When the guard was deployed, the Pentagon had released a statement showing the list of individuals who were consulted before deploying the troops. Several people were on that list, including Vice President Mike Pence. President Trump was not on that list, Lieu said.
In fact, Lieu said, Trump intended for the insurrection to happen and was “delighted” at the events, going so far as tweeting more derogatory comments about Pence even after he knew his vice president was in danger. It took Trump an entire day after the attack to condemn the violence and actions of his supporters, the congressman said.
“It took President Trump three days before he lowered the flag of the United States of America… President Trump, who was commander-in-chief at the time, did not attend and pay respects to the officer who lay in state in the very building that he died defending,” Lieu added.
Trump’s legal team begins its defense Friday. House managers anticipated that one line of argument would be that Trump’s remarks before the attack were protected by the First Amendment.
But Trump’s violent rhetoric is not protected by the Constitution, Rep. Joe Neguse, D-Colorado, told the senators.
“It’s about his refusal to accept the outcome of the election, and his decision to incite an insurrection and there’s no serious argument that the First Amendment protects that, and it would be extraordinarily dangerous for the United States Senate,” Neguse said.
“We humbly ask you,” Neguse said, “to convict President Trump for the crime which he is overwhelmingly guilty of, because if we pretend this didn’t happen, if it goes unanswered who’s to say it won’t happen again?”
The House managers emphasized that they weren’t seeking a criminal or civil punishment for Trump, but insisted the Senate had to set a precedent that presidents are held accountable for their words and the violence they may cause.
Raskin closed the prosecution’s presentation with slightly updated and revised words of Thomas Paine in his pamphlet The Crisis: “These are the times that try men and women’s souls.

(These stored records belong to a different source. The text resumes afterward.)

VZn3 (P63/mmc)

This crystal was built from TiZn3 (P63/mmc) by replacing Ti by V.

Structure relaxed by r2SCAN in our DFT code. Also run on that structure: the hybrid HSE06 (our DFT code) and LDA+SOC (VASP). Relaxed separately: PBEsol (our DFT code).

Computing times, on virtual CPUs of a shared AMD EPYC server
Method | k-points | One run
r2SCAN (our DFT code) | 7×7×8 | 59 s on 1 CPU
PBEsol (our DFT code) | 7×7×8 | 38 s on 1 CPU
LDA+SOC (VASP) | 7×7×8 | not given
TPSS (VASP) | 7×7×8 | not given
SCAN+rVV10 (VASP) | 7×7×8 | not given
HSE06 (our DFT code) | 6×6×7 | 43 s on 8 CPUs
PBEsol+DMFT (w2dynamics) | 10×10×10 | not given
One run is the wall time to compute the 8-atom cell from scratch, at fixed geometry with those k-points, plus any analysis of its bands, orbitals and charges, which differs between methods. DMFT's k-points and times are for primitive cells, which can have fewer atoms, and one run covers its bands and all the iterations of its loop.

r2SCAN tends to overstate a metal's moments. HSE06 tends to make a metal's bands too wide and its moments too large, so a GGA is often nearer to measurement. The density of states is a broadened average over interpolated bands, and can be 20% or more from the value at the Fermi level itself. Bulk VZn3 was computed with parallel spins. At its relaxed geometry under PBEsol, the lower of two antiparallel starts ends within 15 meV per magnetic atom, so the true order is left open. That test may not hold for r2SCAN, which finds much larger moments.

Hexagonal, P63/mmc (No. 194), with a = 5.409 Å, c = 4.348 Å
V 2c (1/3, 2/3, 1/4)
Zn 6h (0.3351, 0.1676, 1/4)

At 0 K, PBEsol finds no imaginary vibration at the zone centre.

Property | Method and value
Formation energy (eV/atom) | r2SCAN gives −0.022, PBEsol gives 0.019
Spin moment per atom (μB) | r2SCAN gives 0.30, HSE06 gives 0.33, PBEsol gives 0.19, LDA+SOC gives 0.17
Volume per atom (Å³) | r2SCAN gives 13.77, PBEsol gives 13.41
Bulk modulus (GPa) | PBEsol gives 127
Density of states at E_F (states/eV per atom) | r2SCAN gives 0.35, HSE06 gives 0.22, PBEsol gives 0.57, LDA+SOC gives 0.68
Shear modulus (GPa) | PBEsol gives 61
Debye temperature from elasticity (K) | PBEsol gives 393
Highest phonon at Γ (cm⁻¹) | PBEsol gives 288

It has no band gap in r2SCAN, and the states at the Fermi level are mainly V d. It has none in HSE06 either. Dynamical mean-field theory (PBEsol+DMFT in w2dynamics; U = 4.9 eV and J = 0.64 eV on V d) describes the paramagnet at 600 K. Such results depend on U and J. The paramagnet is a metal whose carriers scatter strongly off the large moments of V, so no mass enhancement is given. It has unscreened d moments of up to 2.0 μB.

GaAl2B3N6 (P3m1)

The starting structure is that of BN (P6_3/mmc), with 1/3 of the B replaced by Al and 1/6 of the B replaced by Ga in one ordered arrangement.

The geometry is from PBE+D3(BJ) (VASP, 520 eV cutoff) under symmetry constraints.

Computing times, on virtual CPUs of a shared server
Method | k-points | One run
PBE+D3(BJ) (VASP) | 13×13×2 | 3 min on 1 CPU
r2SCAN+rVV10 (VASP) | 13×13×2 | 11 min on 2 CPUs
One run is the wall time to compute the 12-atom cell from scratch, at fixed geometry with those k-points, plus any analysis of its bands, orbitals and charges, which differs between methods.

A machine-learned potential finds that this structure, once disturbed, distorts and gains at least 361 meV per atom.

Property | PBE+D3(BJ)
Formation energy (eV/atom) | −0.270
Volume per atom (Å³) | 9.91

It has no band gap in PBE+D3(BJ). Local-orbital LDA in the program CP2K disagrees on the formation energy, giving −0.546 eV/atom.

The crystal is trigonal (P3m1). Its primitive cell in extended XYZ format, in Å:
12
Lattice="2.7427 0 0 -1.3713 2.3752 0 0 0 18.2549" pbc="T T T"
B 0 0 10.53
B 0 0 7.266
B 0 0 17.039
N 1.371 0.792 1.354
N 0 1.583 3.756
N 1.371 0.792 7.356
N 0 1.583 10.506
N 1.371 0.792 13.545
N 0 1.583 16.961
Al 0 0 2.24
Al 0 0 14.115
Ga 0 0 4.862

Ga has 3 N at 1.93 Å; B has 3 N at 1.58 to 1.59 Å.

Sc3HfZr2FeTe2 (Pm)

This crystal was built from Sc3Zr3FeTe2 (Amm2; itself made from Sc6FeTe2 by substitution) by replacing 33.3% of the Zr by Hf in an ordered pattern.

Method
PBE: plane-wave DFT (VASP), gave the structure
MACE-MPA-0: machine-learned potential, relaxed for itself
r2SCAN: meta-GGA DFT (VASP), at the PBE geometry

Computing times, on virtual CPUs of a shared server
Method | k-points | One run
PBE (VASP) | 8×5×5 | 2.2 min on 8 CPUs
r2SCAN (VASP) | 8×5×5 | 5.1 min on 8 CPUs
MACE-MPA-0 | n/a | under 1 s on 1 CPU
One run is the wall time to compute the 9-atom cell from scratch, at fixed geometry with those k-points, plus any analysis of its bands, orbitals and charges, which differs between methods.

The density of states is a broadened average over interpolated bands, and can be 20% or more from the value at the Fermi level itself. The properties listed below are for a state without spin. Of similar compositions that were left so, about one in seven turned out to have a magnetic state that lies lower, so the missing moment may come from the set-up.

Structure
The crystal is monoclinic, Pm (No. 6), with a = 7.671 Å, b = 3.650 Å, c = 7.824 Å, β = 118.5°. Its sites are Sc 1b (0.767, 1/2, 0.761), 1a (0.005, 0, 0.605), 1a (0.607, 0, 0.000); Fe 1a (0.980, 0, 0.005); Hf 1b (0.006, 1/2, 0.237); Zr 1b (0.238, 1/2, 0.000), 1a (0.393, 0, 0.391); Te 1b (0.669, 1/2, 0.336), 1b (0.336, 1/2, 0.665).

Properties
Property | Method and value
Formation energy (eV/atom) | PBE gives −0.574, MACE-MPA-0 gives −0.583
Volume per atom (Å³) | PBE gives 21.38, MACE-MPA-0 gives 21.50
Bulk modulus (GPa) | MACE-MPA-0 gives 76
Density of states within 0.4 eV of E_F (states/eV per atom) | PBE gives 0.94, r2SCAN gives 0.83

It has no band gap in PBE, and the states at the Fermi level are mainly Sc d, Fe d and Zr d.

Stability
At 0 K, MACE-MPA-0 finds no imaginary vibration in a supercell of 18 atoms. Its PBE energy of mixing from Sc3Zr3FeTe2 and Sc3Hf3FeTe2 in the Amm2 structure is −10 meV/atom, with no moment.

Crystal record: YTaBr3Cl5 (P1)

YTaBr3Cl5 was modelled from LuTaCl8 (P2; itself made from HfCl4 by substitution) by replacing Lu by Y, then replacing 37.5% of the Cl by Br in an ordered pattern.

Method
VASP relaxed the cell in PBE+D3(BJ), with PBE PAW potentials (Cl, Br, Y_sv, Ta_pv), a 450 eV cutoff, Gaussian smearing of 0.02 eV. That geometry also served for the hybrid HSE06@PBE (GPAW). A copy was also relaxed with the machine-learned potential SevenNet-l3i5+D3(BJ).

Computing times, on virtual CPUs of a shared server
Method | k-points | One run
PBE+D3(BJ) (VASP) | 4×3×4 | not given
r2SCAN (GPAW) | 4×3×4 | 13 min on 8 CPUs
HSE06@PBE (GPAW) | 2×2×2 | 97 s on 2 CPUs
SevenNet-l3i5+D3(BJ) | n/a | under 1 s on 1 CPU
One run is the wall time to compute the 10-atom cell from scratch, at fixed geometry with those k-points, plus any analysis of its bands, orbitals and charges, which differs between methods.

The formation energy's elemental references include the Br2 molecule.

Structure
The crystal is triclinic (P1). Its primitive cell in extended XYZ format, in Å:
10
Lattice="6.3139 0.0353 0.3539 0.042 7.6678 0.0095 -1.7053 -0.0027 6.1106" pbc="T T T"
Cl 1.448 4.516 1.818
Cl 3.217 4.499 4.661
Cl 3.156 1.142 4.693
Cl 1.401 1.149 1.813
Cl 0.308 2.946 4.513
Br 4.596 6.749 1.551
Br 0.047 6.805 4.94
Br 4.426 2.853 1.869
Y -0.814 5.176 3.098
Ta 2.312 2.649 3.235

Stability
At 0 K, SevenNet-l3i5+D3(BJ) finds no imaginary vibration in a supercell of 80 atoms.

Properties
Property | PBE+D3(BJ) | HSE06@PBE | SevenNet-l3i5+D3(BJ)
Band gap (eV) | 1.41 | 2.77 | n/a
Formation energy (eV/atom) | −1.662 | n/a | −1.669
Volume per atom (Å³) | 30.05 | n/a | 30.43
Bulk modulus (GPa) | n/a | n/a | 11

In PBE+D3(BJ) the gap is indirect; the valence edge is mainly Br p; the conduction edge is mainly Ta d. LDA in the program GPAW disagrees on the volume per atom, giving 27.32 Å³. Local-orbital LDA in the program SIESTA has no result, as it relaxes the crystal to another structure.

Monoclinic Si4SeS3 from first principles

This crystal was built from SiTe (Cm) by replacing Te by S, then replacing 25% of the S by Se in an ordered pattern.

Method
Our DFT code relaxed the cell in r2SCAN+rVV10, with our DFT code's soft PAW datasets, plane waves to 500 eV, Gaussian smearing of 0.02 eV. That geometry also served for the hybrid HSE06 (our DFT code) and the hybrid HISS (our DFT code). A copy was also relaxed with rVV10 (our DFT code).

Computing times, on virtual CPUs of a shared AMD EPYC server
Method | k-points | One run
r2SCAN+rVV10 (our DFT code) | 6×5×5 | 89 s on 1 CPU
r2SCAN+rVV10 (VASP) | 6×5×5 | not given
rVV10 (our DFT code) | 6×5×5 | 52 s on 1 CPU
HSE06 (our DFT code) | 3×3×3 | 55 s on 1 CPU
HISS (our DFT code) | 3×3×3 | 59 s on 1 CPU
One run is the wall time to compute the 8-atom cell from scratch, at fixed geometry with those k-points, plus any analysis of its bands, orbitals and charges, which differs between methods.

The formation energy's elemental references include the S8 molecule. HISS is a doubly range-separated hybrid on PBE, with exact exchange only at middle range.

Structure
The crystal is monoclinic (C2). Its primitive cell in extended XYZ format, in Å:
8
Lattice="4.6152 0 -0.0314 -0.5581 -6.0139 -3.531 -0.5581 6.0139 -3.531" pbc="T T T"
Si 4.588 0.017 -0.177
Si 1.742 0.029 -3.68
Si 3.769 0.029 -4.899
Si 2.039 0.017 -1.34
Se 0.448 -1.781 -4.274
S 2.756 4.385 -4.29
S 0.448 1.656 -4.274
S 2.756 -4.352 -4.29

Properties
Property | r2SCAN+rVV10 | HSE06 | rVV10 | HISS
Band gap (eV) | 0.18 | 0.78 | 0.00 | 1.15
Formation energy (eV/atom) | −0.439 | n/a | −0.392 | n/a
Volume per atom (Å³) | 24.53 | n/a | 24.54 | n/a

LDA in the program VASP disagrees on the volume per atom, giving 22.71 Å³.

Stability
At 0 K, rVV10 finds almost no stiffness against one strain.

The summer soldier and the sunshine patriot will shrink at this moment from the service of their cause and their country, but everyone who stands with us now will win the love and the favor and the affection of every man and every woman for all time. Tyranny, like hell, is not easily conquered; but we have this saving consolation, the more difficult the struggle, the more glorious in the end will be our victory.”
Raskin added: “Good luck in your deliberations.”
After the defense’s presentation, which will be given up to 16 hours, senators will have the opportunity to submit written questions to both sides.